Flags fly over Federal Reserve headquarters

Amid a wave of speeches by Federal Reserve officials this week, economists say investors shouldn’t sleep through any of them.

Regional Fed presidents will play a more prominent role in role in policy, analysts said.

“They are going to be leaned on and have more of a voice at the meetings,” said Kevin Cummins, senior U.S. economist at Natwest Markets.

For one thing, given the lack of action in Washington on vacancies on the Fed board, more regional presidents will be voting on interest-rate policy than presidentially-appointed governors.

And Jerome Powell, the nominee to be Fed chairman, does not have formal economics training and is likely to lean on some of the regional Fed presidents who are economists.

Also read: Senate conservatives to test Powell’s willingness to tame what they see as a Fed run amok

“This is the most crowded the public engagement calendar will be before the December 12-13 FOMC meeting due to the upcoming holiday schedule,” said Terry Sheehan, an economist at Oxford Economics.

“If there are evolving opinions, this is when we are most likely to find out,” she said.

Two batches of regional Fed economists matter: the 2017 voters and those who vote next year.

The first batch consists of Chicago Fed President Charles Evans and Dallas Fed President Rob Kaplan.

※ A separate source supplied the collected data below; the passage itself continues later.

ML estimates for real and hypothetical materials.

Within ML-r2SCAN, orthorhombic Mg₁₁Zn₂₄BeO₃₆ (Fmm2, No. 42) is found to have a formation enthalpy of -2.03 eV/atom.

monoclinic Rh₄MnSn₅ (Cm, No. 8) was studied in ML-r2SCAN, where its formation enthalpy equals -0.42 eV/atom.

BaCu2CoSe4 (Ama2) was studied in ML-PBEsol, where its formation enthalpy equals -0.63 eV/atom.

Within ML-r2SCAN, tetragonal LuYRh₈B₈ (P4̄m2, No. 115) is found to have a formation enthalpy of -0.65 eV/atom.

CaMgZnPbF8 (P21) was studied in ML-r2SCAN, where its formation enthalpy equals -3.30 eV/atom.

orthorhombic Ba₃Au₈ (Immm, No. 71) was studied in ML-r2SCAN, where its formation enthalpy equals -0.68 eV/atom.

Within ML-r2SCAN+rVV10, triclinic Ba₃AsSb (P1, No. 1) is found to have a formation enthalpy of -1.30 eV/atom.

Within ML-r2SCAN, monoclinic Mg₂MnSc₂S₆ (C2/m, No. 12) is found to have a formation enthalpy of -1.78 eV/atom.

They have both been cautious about hiking interest rates in December.

Evans is speaking twice, but will discuss the economic outlook and interest-rate policy in a Wednesday morning speech on Wednesday.

Kaplan will speak to a business group in Houston on Thursday afternoon.

At the moment, the market thinks a December rate hike is largely a done deal, putting the odds of a quarter-percentage point hike at 92% according to the CME FedWatch Tool.

Fed watchers will also be listening closely to the three voters on the 2018 FOMC: Raphael Bostic, the new president of the Atlanta Fed, Loretta Mester of the Cleveland Fed and John Williams of the San Francisco Fed.

At the moment, the Fed has penciled in three more rate hikes in 2018.

Mester and Williams have been more eager to raise interest rates and probably are in the camp for four hikes in 2018, said Michael Feroli, chief U.S. economist at J.P. Morgan. Bostic took office in June and his views are not well known, he added.

Bostic is speaking Tuesday at a business lunch in Montgomery, Alabama at 1:05 p.m. Eastern. Mester is addressing a conference at the Cato Institute, the libertarian think-tank, at 9:10 a.m. Eastern.

Williams is giving the keynote address at his regional bank’s Asia economic policy conference on Thursday at 3 p.m. Eastern and will meet with reporters later in the afternoon.

Yellen will kick things off early on Tuesday with a rare joint appearance with the heads of the other major central banks in Frankfurt at 5 a.m. Eastern.

Also participating will be ECB president Mario Draghi, Bank of England governor Mark Carney and Bank of Japan Governor Haruhiko Kuroda.